Tijuana is one of those places that very few people have been to, everybody’s heard of and pretty much no one wants to go to. I took a trip to the sleazy Mexican border town par-excellence mainly out of curiosity. Could it really be that bad? Would the streets be thronged with college kids getting drunk on cheap margaritas and high on discount prescription meds? What about all the drug violence that the State Department has been warning us about – the daylight shootouts by rival gangs, the kidnappings? Well, it turns out that Tijuana is suffering mainly from a serious image problem. It’s not exactly picturesque, but it’s hardly any more dangerous than your average U.S. city. And despite being pushed up against the U.S. border, there’s a homegrown culture that’s distinctly Mexican. I wrote about the experience for the Sydney Morning Herald.

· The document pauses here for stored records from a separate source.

- gas-phase dissociative electron attachment e⁻ + ZrCpF3 → ZrCpF2 + F⁻: r²SCAN-D4//ωB97X-D3(BJ) (remark: not checked against measurements) 0 K thermochemical limit for the reaction 3.17 eV
- gas-phase dissociative ionization e⁻ + ZnCl(OMe) → ZnCl⁺ + OCH3 + 2 e⁻: r²SCAN-D4//ωB97X-D3(BJ) (remark: not checked against measurements) 0 K thermochemical limit for the reaction 12.40 eV
- the gas-phase dissociative ionization e⁻ + MoH2Cl → MoH2⁺ (rearranged) + Cl + 2 e⁻: r²SCAN-D4//ωB97X-D3(BJ) (remark: not checked against measurements) 0 K thermochemical limit for the reaction 11.34 eV
- gas-phase ion-pair formation e⁻ + SnMe3(NCO) → SnMe3⁺ + NCO⁻ + e⁻: PBE0-D3(BJ)//ωB97X-D3(BJ) (remark: not checked against measurements) 0 K thermochemical limit for the reaction 7.02 eV
- gas-phase dissociative electron attachment e⁻ + GeF4(NCMe) → GeF4⁻ + MeCN, NCMe: acetonitrile: PBE0-D3(BJ)//ωB97X-D3(BJ) (remark: not checked against measurements) 0 K thermochemical limit for the reaction -1.18 eV
- gas-phase dissociative ionization e⁻ + TaEtCl → TaEt⁺ (rearranged) + Cl + 2 e⁻: B2GP-PLYP-D3(BJ)//ωB97X-D3(BJ) (remark: not checked against measurements; a ground state's spin is unsure) 0 K thermochemical limit for the reaction 11.81 eV
- gas-phase dissociative ionization e⁻ + SnCl(NMe2)2 → SnCl(NMe2) + NMe2⁺ + 2 e⁻: PBE0-D3(BJ)//ωB97X-D3(BJ) (remark: not checked against measurements; a ground state's spin is unsure; the ion is taken intact, though it has a lower isomer) 0 K thermochemical limit for the reaction 9.38 eV
- gas-phase dissociative ionization e⁻ + SiF4(py) → SiF4⁺ + pyridine + 2 e⁻, py: pyridine: B2GP-PLYP-D3(BJ)//ωB97X-D3(BJ) (remark: not checked against measurements) 0 K thermochemical limit for the reaction 15.73 eV
- gas-phase dissociative ionization e⁻ + InH(OiPr) → InH⁺ + OiPr + 2 e⁻: CCSD(T)//ωB97X-D3(BJ) (remark: not checked against measurements) 0 K thermochemical limit for the reaction 9.97 eV
- appearance of F⁺ from gaseous MoF₂Cl₄ under electron impact (co-products: MoFCl₄ + 2 e⁻): r²SCAN-D4//ωB97X-D3(BJ) (remark: not checked against measurements) 0 K thermochemical limit for the reaction 20.88 eV
- the gas-phase dissociative electron attachment e⁻ + ScHEt2 → ScEt2⁻ + H: r²SCAN-D4//ωB97X-D3(BJ) (remark: not checked against measurements) 0 K thermochemical limit for the reaction 2.47 eV
- the gas-phase ion-pair formation e⁻ + MeCpH → MeCp⁺ + H⁻ + e⁻, parent molecule: 1-methylcyclopentadiene: r²SCAN-D4//ωB97X-D3(BJ) (remark: not checked against measurements; a ground state's spin is unsure) 0 K thermochemical limit for the reaction 10.36 eV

Good, the bad and the edgy
A lookout on the Tijuana coastline. Photo: David Peevers/Lonely Planet
Boutique wineries by day, tequila blowouts by night. Remy Scalza finds anything-goes Tijuana has shrugged off its battle scars and made changes.
THE special tonight in La Querencia, a minimalist bistro near the banks of the Rio Tijuana, is wild quail served in bitter-sweet chocolate sauce. Around me in the dining room couples cluster at brushed stainless-steel tables, chatting in Spanish above a trance-music soundtrack and moving steadily through bottles of wine from the nearby Guadalupe Valley. The energy in the room and the optimism are a distant cry from the mood during the worst of la violencia – the drug-fuelled mayhem that had middle-class Tijuanense fleeing north of the border just two years ago.
Since those dark days, Tijuana, Mexico, which lies just across the US border from San Diego, has done an abrupt – if largely unnoticed – about-face. A new, hard-nosed chief of police has worked to rein in the drug cartels and residents have turned their energies inward, cultivating a sophisticated bar and restaurant scene and reinvigorating the arts and culture circuit. Tijuana, for all its challenges, is in the midst of a mini-renaissance.